Linking interior curvature to observable shadows: A case study of nonsingular black holes
Abstract
We establish a direct connection between the interior curvature structure of nonsingular black holes (BHs) with a Minkowski core and their observable optical signatures. By classifying these spacetimes into three fundamental types, Type I (Kretschmann scalar Kmax increasing with mass M), Type II (mass-independent Kmax), and Type III (Kmax decreasing with M), we demonstrate how subtle variations in the core geometry imprint distinguishable features on the BH shadow. A detailed analysis of photon dynamics reveals that the parameters α and n, which control the deviation from Schwarzschild geometry and the radial decay of the regularizing factor, respectively, systematically alter the properties of the photon sphere.

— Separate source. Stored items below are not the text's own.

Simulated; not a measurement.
{"formula": "K3Ce2USe6", "space_group": "C2/m", "property": "orbital make-up of the electronic states", "method": {"name": "r²SCAN+rVV10, with Löwdin's projections of the states", "program": "our DFT code", "known_error": "In our tests on 61 crystals, our DFT code and VASP agreed within 0.05 eV on a centre and 1 point on a share nine times in ten, but another choice of orbitals often changes a share by 10 to 60% of itself, and typically moves a centre by 0.1 eV, or by 0.3 for an early metal's d and 0.7 for a metal's p."}, "notes": ["Our DFT code projects the states on free atoms' orbitals, made orthogonal by Löwdin's method, and our own script averages over energy, so counts and shares are approximate.", "A shell's centre is the mean energy of the middle 80% of its filled states, over all its element's atoms, and its marks are the means around their 10% and 90% points. Its count includes its share of the bonds, so a formally empty shell has one too.", "Energies are from the valence-band top, and states are counted down to −12 eV, or −17 for K 3p, Ce 5d, U 6d and Se 4p. A shell may have gaps between its marks, so its centre is a mean and needn't be a level. Weight in a distant band can pull a mark far out, and the centre too.", "In reality the 5f states of U are much changed by spin–orbit coupling and by correlation, which are left out, so their figures are only a rough guide.", "The shares of the highest filled and the lowest empty state are means over any states that are degenerate with them. Those within 0.3 eV can differ, since a flatter band nearby can outweigh that state.", "The rest of the states lies in shells that aren't named, such as most elements' outer s, or in no orbital, as between the atoms. Most metals' empty p shells aren't projected on, so their neighbours' counts and shares take in part of that weight.", "The d shells of Ce and U are wide enough to take in part of the neighbours' states, so their weight in the filled states can be too high.", "These states are calculated without spin–orbit coupling, which would split Ce 4f and Se 4p.", "The remaining notes are on the crystal's structure and ground state.", "r²SCAN leaves the 4f electron of trivalent Ce at the Fermi level, which can make an insulator a metal. A partly filled 4f shell has several states in r²SCAN, and a calculation can end in one that is up to 0.1 eV per atom above the lowest.", "A partly filled 5f shell has several states in r²SCAN, and a calculation can end in one that is up to 0.1 eV per atom above the lowest, with another gap and another ranking of the magnetic orders.", "The ground state's moments on uranium are the spins alone, without the orbital moments that spin–orbit coupling brings. The real moments on uranium, and their order, may be quite different, or they may vanish.", "r²SCAN puts the filled 5f levels of uranium too high and the empty ones too low, so the real gap may be much wider than r²SCAN's.", "r²SCAN+rVV10 can choose the wrong magnetic order, or give one to a crystal that really has none."], "caution": "The crystal's structure or ground state is in some doubt; see the notes after the results.", "values": {"filled_shells": {"K 3p": {"electrons_per_atom": 6.0, "centre_eV": -14.82, "lower_mark_eV": -14.9, "upper_mark_eV": -14.7}, "Ce 5d": {"electrons_per_atom": 1.7, "centre_eV": null, "lower_mark_eV": null, "upper_mark_eV": -2.8}, "Ce 4f": {"electrons_per_atom": 1.2, "centre_eV": -0.64, "lower_mark_eV": -2.6, "upper_mark_eV": -0.4}, "U 6d": {"electrons_per_atom": 1.9, "centre_eV": null, "lower_mark_eV": null, "upper_mark_eV": -3.0}, "U 5f": {"electrons_per_atom": 3.2, "centre_eV": -0.12, "lower_mark_eV": -1.8, "upper_mark_eV": 0.0}, "Se 4p": {"electrons_per_atom": 4.8, "centre_eV": -3.16, "lower_mark_eV": -4.1, "upper_mark_eV": -2.4}}, "shares_within_0.3_eV_of_the_valence_band_top_percent": {"U 5f": 92, "Se 4p": 2, "Ce 5d": 2, "Ce 4f": 2, "the rest": 1}, "shares_within_0.3_eV_of_the_conduction_band_bottom_percent": {"Ce 4f": 83, "Ce 5d": 6, "U 6d": 4, "Se 4p": 2, "U 5f": 2, "the rest": 3}, "shares_of_the_highest_filled_state_percent": {"U 5f": 89, "Ce 4f": 7, "Se 4p": 4, "Ce 5d": 1}, "shares_of_the_lowest_empty_state_percent": {"Ce 5d": 51, "U 6d": 26, "Se 4p": 8, "Ce 4f": 1, "the rest": 15}, "other_spins_edge_below_the_valence_band_top_eV": 2.09, "other_spins_edge_above_the_conduction_band_bottom_eV": 0.27, "top_and_bottom_have_opposite_spins": false}, "structure": {"cell": {"a": 7.538, "b": 13.056, "c": 7.953, "beta": 108.42}, "sites": [["K", "2a", 0, 0, 0], ["K", "4g", 0, 0.3326, 0], ["Ce", "4h", 0, 0.1666, 0.5], ["U", "2d", 0, 0.5, 0.5], ["Se", "4i", 0.2406, 0, 0.7139], ["Se", "8j", 0.2366, 0.3346, 0.7137]], "relaxed_in": "r²SCAN+rVV10", "starting_structure": "a calculated one from the Alexandria database"}, "ground_state": {"method": "r²SCAN+rVV10", "program": "our DFT code", "energy_above_hull_meV_per_atom": 0, "magnetic_order": "ferromagnetic", "kind_of_order_is_decided_in_this_method": false}, "notes_on_the_results": {"notes": ["Part of Ce 5d lies far down, among the s bands, which pull its lower mark down to −11.7 eV, and can pull its centre too, which comes out at −4.16 eV, so neither is given as a value.", "Part of U 6d lies far down, among the s bands, which pull its lower mark down to −13.2 eV, and can pull its centre too, which comes out at −4.62 eV, so neither is given as a value.", "The highest energy at which K 3p holds most of the states is −14.74 eV, and the next band begins 1.05 eV above that.", "The remaining notes are on the crystal's structure and ground state.", "The magnetic order is undecided, since the lowest states are too close to rank with confidence.", "The gap depends on the order: in r²SCAN+rVV10 and on the same k-points, another state, with opposed spins and no net moment, has a gap that is 0.09 eV wider."]}, "run_times": {"this_property": ["Our DFT code, r²SCAN+rVV10 single point with density of states (12 atoms, 100 k-points, 648-point k-mesh for the density of states, spin-polarised): 5.9 min on 16 vCPUs (Intel Xeon)."]}}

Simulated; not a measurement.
{"formula": "NiSc2SnO6", "space_group": "R3", "property": "magnetic ordering temperature, exchange couplings and magnons", "method": {"name": "r²SCAN+U (U = 2.4 eV on Ni) fit to collinear orders' energies, with a classical Monte Carlo", "program": "The DFT code and UppASD 6.0.2", "known_error": "On oxides and fluorides with a U it was mostly too low, and came within a quarter of the measured ordering temperature for 7 of 9 in our first test but only 1 of 11 in a second, where it gave 0.1 to 2 times the measured one, and it was far too high for a ferromagnetic iodide."}, "notes": ["The couplings are from the energies of collinear orders, with the relaxed crystal held. 18 runs were made, in cells of up to 40 atoms. The k-meshes have 24 to 49 points.", "The magnons are from linear spin-wave theory without anisotropy.", "The Curie–Weiss temperature is much rougher than an ordering temperature, and can have the wrong sign where couplings compete.", "A coupling's neighbours are the number of such pairs that an atom of its first site has, on average.", "With the same couplings, quantum spins S would have mean-field and Curie–Weiss temperatures (S + 1)/S times as large as these classical ones.", "With a U the couplings and magnons may still be too strong. Classical spins order too low, which can hide that in the temperature.", "The values leave out spin–orbit coupling.", "The remaining notes are on the crystal's structure and ground state.", "In our tests on oxides of divalent Mn or Ni, the gap in r²SCAN with a U was mostly too narrow, by up to 1.8 eV.", "r²SCAN+U can choose the wrong magnetic order, or give one to a crystal that really has none."], "values": {"neel_temperature_K": 5.4, "mean_field_temperature_K": 7.2, "curie_weiss_temperature_K": -4.8, "model_keeps_the_order": true, "magnon_bandwidth_meV": 2.0, "fastest_magnon_speed_km_per_s": 1.1, "slowest_magnon_speed_km_per_s": 0.62, "mean_spins_with_what_they_induce_μB": {"Ni": 2.0}, "chief_couplings": [{"pair": "Ni–Ni", "distance_Å": 5.28, "neighbours": 6, "spins": "parallel", "J_meV": 0.05}, {"pair": "Ni–Ni", "distance_Å": 5.63, "neighbours": 6, "spins": "opposed", "J_meV": -0.27}, {"pair": "Ni–Ni", "distance_Å": 7.72, "neighbours": 6, "spins": "opposed", "J_meV": 0.01}, {"pair": "Ni–Ni", "distance_Å": 9.15, "neighbours": 6, "spins": "parallel", "J_meV": 0.0}]}, "structure": {"cell": {"a": 5.283, "c": 14.205}, "sites": [["Ni", "3a", 0, 0, 0], ["Sc", "3a", 0, 0, 0.2093], ["Sc", "3a", 0, 0, 0.7071], ["Sn", "3a", 0, 0, 0.4995], ["O", "9b", 0.0036, 0.7041, 0.6002], ["O", "9b", 0.0086, 0.3076, 0.1015]], "relaxed_in": "r²SCAN+U (U = 2.4 eV on Ni)", "starting_structure": "a calculated one from the Alexandria database"}, "ground_state": {"method": "r²SCAN+U", "program": "dft", "energy_above_hull_meV_per_atom": 59, "magnetic_order": "antiferromagnetic"}, "notes_on_the_results": {"notes": ["They are fitted to E = −Σ J e·e over pairs of unit vectors, so a positive J favours parallel spins. There are 6 couplings, out to 9.4 Å, which take in those of longer bonds. Of the couplings, 2 are too small to tell from none, and taken as none. The fit misses the energies by 0.00 meV per spin, where those energies span 1.6 meV per spin.", "All of one atom's couplings add up to: Ni +1.86 meV. In such a sum each counts as positive where it favours this order. In the model, parallel spins lie 1.6 meV per spin above this order, with the structure held.", "In the model this order is stable against every small turn, so no spiral, canting or other order lies lower."]}, "run_times": {"this_property": ["r²SCAN+U single point, 2 runs (20 atoms, 49 k-points, spin-polarised): 19 to 28 s each on 4 vCPUs (AMD EPYC).", "r²SCAN+U single point, 16 runs (spin-polarised): from 14 s (20 atoms, 48 k-points) to 44 s (40 atoms, 24 k-points) on 16 vCPUs (AMD EPYC), summing to 7.2 min.", "UppASD, classical Heisenberg Monte Carlo temperature scan with the model's ground state and spin waves (2 spins and 24 couplings per cell, supercells of some thousands of spins): 31 s on 16 vCPUs (AMD EPYC).", "Together these used 2.1 vCPU-hours."]}}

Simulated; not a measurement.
{"formula": "Zr2Rh5Ir", "space_group": "Pbam", "property": "optical response and colour of a metal", "method": {"name": "r²SCAN", "program": "dft", "known_error": "In our tests on 21 metals, its reflectance near 633 nm missed the measured one by 4 percentage points in the median, but by 19 to 28 in copper, TiN and AuAl₂, and in an earlier test by 38 in VN."}, "notes": ["The spectrum is that of independent particles, without local fields or spin–orbit coupling. The free electrons' damping isn't calculated, but taken as 0.1 eV. The transitions between bands are smeared by 0.1 eV, and their lifetimes, which would smooth peaks and dips, are left out.", "A reflectance is a flat surface's at normal incidence, and the colour is that of its mirror reflection in daylight. They and ε are means over polarisations. The film is free-standing and has that mean ε, and the sunlight is AM1.5G. The sphere is far smaller than the wavelength, and a value for a range is a mean over photon energy. The dip is the lowest clear local minimum from 390 to 750 nm, and its place is only rough.", "The lowest plasmon is taken as the first energy at which ε₁ rises through zero with an ε₂ under 2, or under 5 if that zero is sharp. The strongest peak of energy loss can lie far higher. Over 8 eV ε₁ often grazes zero, so the plasmon can be many eV wide, and another zero could have counted. Its energy hasn't been tested against measurement."], "structure": {"cell": {"a": 5.564, "b": 11.128, "c": 3.934}, "sites": [["Zr", "4g", 0.2483, 0.1257, 0], ["Rh", "2b", 0, 0, 0.5], ["Rh", "4g", 0.2487, 0.3761, 0], ["Rh", "4h", 0.0015, 0.7488, 0.5], ["Ir", "2d", 0, 0.5, 0.5]], "relaxed_in": "r²SCAN", "starting_structure": "a guess, made by putting other elements into another crystal's structure, and relaxing or resizing it with learned potentials"}, "values": {"unscreened_plasma_energy_of_free_electrons_eV": 5.28, "least_unscreened_plasma_energy_over_polarisations_eV": 5.08, "polarisation_of_plasmon_and_onset": "none, as they are those of the mean ε", "lowest_plasmon_eV": 9.98, "interband_onset_eV": null, "reflectance_percent": {"450 nm": 55, "550 nm": 45, "633 nm": 64, "650 nm": 64}, "permittivity_at_633_nm": {"ε1": -8.5, "ε2": 24}, "dip_in_reflectance": {"wavelength_nm": 540, "reflectance_percent": 44}, "interband_ε2": {"0.5 eV": 28, "0.75 eV": 35, "1 eV": 59, "1.25 eV": 48, "1.5 eV": 36, "2 eV": 21, "3 eV": 22, "5 eV": 11}, "plasmonic_quality_−ε1/ε2_at_633_nm": 0.36, "colour_CIELAB": {"L*": 77, "a*": 12, "b*": -3, "C*": 13}, "sunlight_absorbed_by_an_opaque_piece_percent": 37, "daylight_through_a_10_nm_film_percent": 25, "width_of_hyperbolic_range_eV": 0.0, "absorption_of_a_small_sphere_in_water_um2_per_um3": {"400 to 700 nm": 11, "700 to 1350 nm": 3.4}, "mean_interband_ε2_from_800_to_2500_nm": 43}, "ground_state": {"method": "r²SCAN", "program": "dft", "energy_above_hull_meV_per_atom": 0, "magnetic_order": "none"}, "notes_on_the_results": {"notes": ["The free electrons' plasma energy is 5.28 eV (5.6 along a, 5.1 along b and 5.1 along c). The mean ε₁ first rises through zero at 0.75 eV, but with an ε₂ of 42 that is too damped to count as a plasmon. The lowest zero that is sharp, or has little loss, is the plasmon at 9.98 eV.", "Up to 8 eV, the mean ε₂ of the transitions between bands has local peaks of 59 at 1.0 eV and 28 at 3.5 eV. It is already over 1 at 0.3 eV, the lowest energy that is looked at, so no onset is given. A clear window, in which it stays under 1 just above the plasmon, is looked for only where the plasmon lies under 5 eV.", "Between 0.5 and 5 eV, a small sphere of it in water absorbs with its most prominent peak at 2.20 eV, where its cross-section for each volume is 16 μm² per μm³ and ε is −0.79 + 14i for the polarisation that absorbs most. By 5 eV that cross-section has risen further, to 40. The sphere's plasmon needs ε₁ near −3.5 and a small ε₂.", "From 0.91 eV to 1.01 eV, ε₁ is negative for one polarisation and positive for another. But to count as hyperbolic it has to be larger in size than ε₂ in both, and no such range is 0.05 eV wide. Within that stretch it comes nearest at 0.96 eV, where ε is −2.9 + 63i along a, −4.4 + 63i along b and 5.4 + 64i along c."]}, "run_times": {"this_property": ["r²SCAN single point with independent-particle optics (16 atoms, 240 k-points, 120-point k-mesh for the optics, 284 bands, k·p interpolation between the k-points): 3.9 min on 4 vCPUs (AMD EPYC)."]}}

These intrinsic geometric differences propagate outward: for fixed parameters, Type III BHs, with the most compact photon sphere, produce the smallest and brightest shadows, whereas Type I BHs yield the largest and dimmest ones. Shadow computations under both static and infalling spherical accretion models confirm that the curvature-based classification directly corresponds to observable differences. Critically, Type III BHs exhibit the strongest sensitivity to parameter variations, making them optimal probes for constraining the underlying spacetime geometry. Our work reveals that even among nonsingular BHs sharing the same asymptotic core, differences in internal curvature are reflected in the shadow morphology, thereby providing a new pathway to test quantum-gravity-inspired models using upcoming high-resolution observations.